Item #21354 Odes. Victor Hugo.
Odes
Odes

Odes

Paris: Persan, 1823. Very Good. Item #21354

Paris: Persan, 1823. "Second Édition, Augmentée de deux odes nouvelles." 12mo (16.5cm.); later 19th-century black morocco over marbled boards, gilt-tooled spine, marbled endpapers, original blue printed wrappers reinforced with wastepaper bound in, publisher's advertisements present; ix,[10]-122[but 222]pp. Leather joints and corners a bit rubbed, brief paper flaw to front pastedown from previously removed bookplate, later (1910 and 1928) ink and pencil gift inscriptions to front flyleaf, light foxing throughout textblock, else Very Good and sound overall.

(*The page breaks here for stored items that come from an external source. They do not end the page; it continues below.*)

{"compound": "monoclinic CoMnO3(OH)", "space_group": "Pm, #6", "method": "r²SCAN+U", "largest atomic moment [μB]": 2.58, "magnetisation [T]": 0.00, "lead of parallel spins over the best other order [meV per magnetic atom]": -7}
{"compound": "tetragonal YCrO4 (yttrium chromate(V))", "space_group": "I4_1/a, #88", "method": "DFT (r2SCAN)", "remark": "the magnetic order is undecided", "largest atomic moment [μB]": 0.78, "magnetisation [T]": 0.17, "size of the spin polarisation at Fermi level [%]": 100, "lead of parallel spins over the best other order [meV per magnetic atom]": 1}
{"compound": "tetragonal Mn4FeAl3", "space_group": "I4/mmm, #139", "method": "DFT (r2SCAN)", "largest atomic moment [μB]": 2.98, "magnetisation [T]": 1.52, "size of the spin polarisation at Fermi level [%]": 49, "lead of parallel spins over the best other order [meV per magnetic atom]": 11}
{"compound": "monoclinic AgBi2FeS5", "space_group": "P2/m, #10", "method": "DFT (r2SCAN)", "largest atomic moment [μB]": 3.38, "magnetisation [T]": 0.00, "lead of parallel spins over the best other order [meV per magnetic atom]": -428.4}
{"compound": "BaFeO(BO3)", "space_group": "P-6", "method": "DFT (r2SCAN)", "largest atomic moment [μB]": 3.77, "magnetisation [T]": 0.00, "lead of parallel spins over the best other order [meV per magnetic atom]": -140.8}
{"compound": "CaFe4Sb12 skutterudite", "method": "DFT (r2SCAN)", "largest atomic moment [μB]": 1.45, "magnetisation [T]": 0.00, "size of the spin polarisation at Fermi level [%]": 0.0, "lead of parallel spins over the best other order [meV per magnetic atom]": -46}
{"compound": "orthorhombic K2CrSe2", "space_group": "Ibam, #72", "method": "r²SCAN+rVV10", "largest atomic moment [μB]": 3.30, "magnetisation [T]": 0.00, "lead of parallel spins over the best other order [meV per magnetic atom]": -53}
{"compound": "orthorhombic GdCoC2", "space_group": "Amm2, #38", "method": "DFT (r2SCAN)", "largest atomic moment [μB]": 6.97, "magnetisation [T]": 1.66, "size of the spin polarisation at Fermi level [%]": 32, "lead of parallel spins over the best other order [meV per magnetic atom]": 2}
{"compound": "hexagonal ZrAl3C3", "space_group": "P-6m2, #187", "method": "DFT (r2SCAN)", "largest atomic moment [μB]": 0.21, "magnetisation [T]": 0.09, "size of the spin polarisation at Fermi level [%]": 18, "lead of parallel spins over the best other order [meV per magnetic atom]": 0.0}
{"compound": "tetragonal NpFe2Si2", "space_group": "I4/mmm, #139", "method": "DFT (r2SCAN)", "largest atomic moment [μB]": 3.55, "magnetisation [T]": 0.00, "size of the spin polarisation at Fermi level [%]": 0.0, "lead of parallel spins over the best other order [meV per magnetic atom]": -18}
{"compound": "monoclinic Fe2Cr3O8", "space_group": "C2/m, #12", "method": "r²SCAN+U", "largest atomic moment [μB]": 3.72, "magnetisation [T]": 0.16, "lead of parallel spins over the best other order [meV per magnetic atom]": -99}
{"compound": "hexagonal VCrB4", "space_group": "P6/mmm, #191", "method": "DFT (r2SCAN)", "largest atomic moment [μB]": 2.26, "magnetisation [T]": 0.00, "size of the spin polarisation at Fermi level [%]": 0.0, "lead of parallel spins over the best other order [meV per magnetic atom]": -17}
{"compound": "monoclinic MnF3 (manganese(III) fluoride)", "space_group": "C2/m, #12", "method": "r²SCAN+U", "largest atomic moment [μB]": 3.27, "magnetisation [T]": 0.00, "lead of parallel spins over the best other order [meV per magnetic atom]": -7, "experiment": "MnF3 (monoclinic, C2/c): ordered moment = 4 μB (for Mn, neutron diffraction)"}
{"compound": "monoclinic Na3Fe4O8", "space_group": "C2/m, #12", "method": "DFT (r2SCAN)", "remark": "the magnetic order is undecided", "largest atomic moment [μB]": 3.90, "magnetisation [T]": 0.00, "lead of parallel spins over the best other order [meV per magnetic atom]": -60}
{"compound": "CsCl-type nickel beryllide", "method": "DFT (r2SCAN)", "remark": "the magnetic order is undecided", "largest atomic moment [μB]": 0.08, "magnetisation [T]": 0.05, "size of the spin polarisation at Fermi level [%]": 31, "lead of parallel spins over the best other order [meV per magnetic atom]": 0.6}
{"compound": "Li2Fe2(SO4)2F3", "space_group": "R3", "method": "r²SCAN+U", "remark": "the magnetic order is undecided", "largest atomic moment [μB]": 3.96, "magnetisation [T]": 0.06, "lead of parallel spins over the best other order [meV per magnetic atom]": -43}
{"compound": "monoclinic Li5Fe2N4", "space_group": "C2, #5", "method": "r²SCAN+rVV10", "largest atomic moment [μB]": 3.12, "magnetisation [T]": 0.11, "size of the spin polarisation at Fermi level [%]": 88, "lead of parallel spins over the best other order [meV per magnetic atom]": -550}
{"compound": "orthorhombic Li2EuNbO2N2", "space_group": "Fmm2, #42", "method": "DFT (r2SCAN)", "largest atomic moment [μB]": 6.07}
{"compound": "orthorhombic BaY2NiO5", "space_group": "Immm, #71", "method": "DFT (PBE)", "largest atomic moment [μB]": 1.38, "magnetisation [T]": 0.00, "lead of parallel spins over the best other order [meV per magnetic atom]": -143}
{"compound": "cubic Co3Sb2O6", "space_group": "I-43m, #217", "method": "r²SCAN+U", "largest atomic moment [μB]": 2.48, "magnetisation [T]": 0.00, "lead of parallel spins over the best other order [meV per magnetic atom]": -22}
{"compound": "Sr2CoMnO5", "space_group": "Ima2", "method": "r²SCAN+U", "largest atomic moment [μB]": 3.23, "magnetisation [T]": 0.00, "lead of parallel spins over the best other order [meV per magnetic atom]": -95}
{"compound": "tetragonal Sr2MnTiO6", "space_group": "P4/mmm, #123", "method": "r²SCAN+U", "largest atomic moment [μB]": 2.53, "magnetisation [T]": 0.00, "lead of parallel spins over the best other order [meV per magnetic atom]": -47}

Second, augmented edition of Hugo's first separately published book, a collection of odes penned in his late teens and early twenties, distinctly displaying his "monarchical ideas and religious beliefs," "blasting...the satanic 'Buonaparte,'" and envisioning God sending "the entire eighteenth century tumbling into the eternal abyss" (Graham Robb, "Victor Hugo" (1999), p. 100). As for the two new poems added to this edition, "slavish tributes to Louis XVII and Jehovah" (ibid). Though the first edition sold well (1500 copies in four months), by 1827 Hugo had come to learn that in order to achieve a commercially viable literary career he would have to shed his youthful royalist and religious conservatism and embrace the new generation's liberalism (Robb, p. 126). This edition slightly more uncommon than the rare first both in commerce and institutionally, OCLC noting three copies in North America as of January, 2021, at Indiana U., Eastern Kentucky, and Harvard.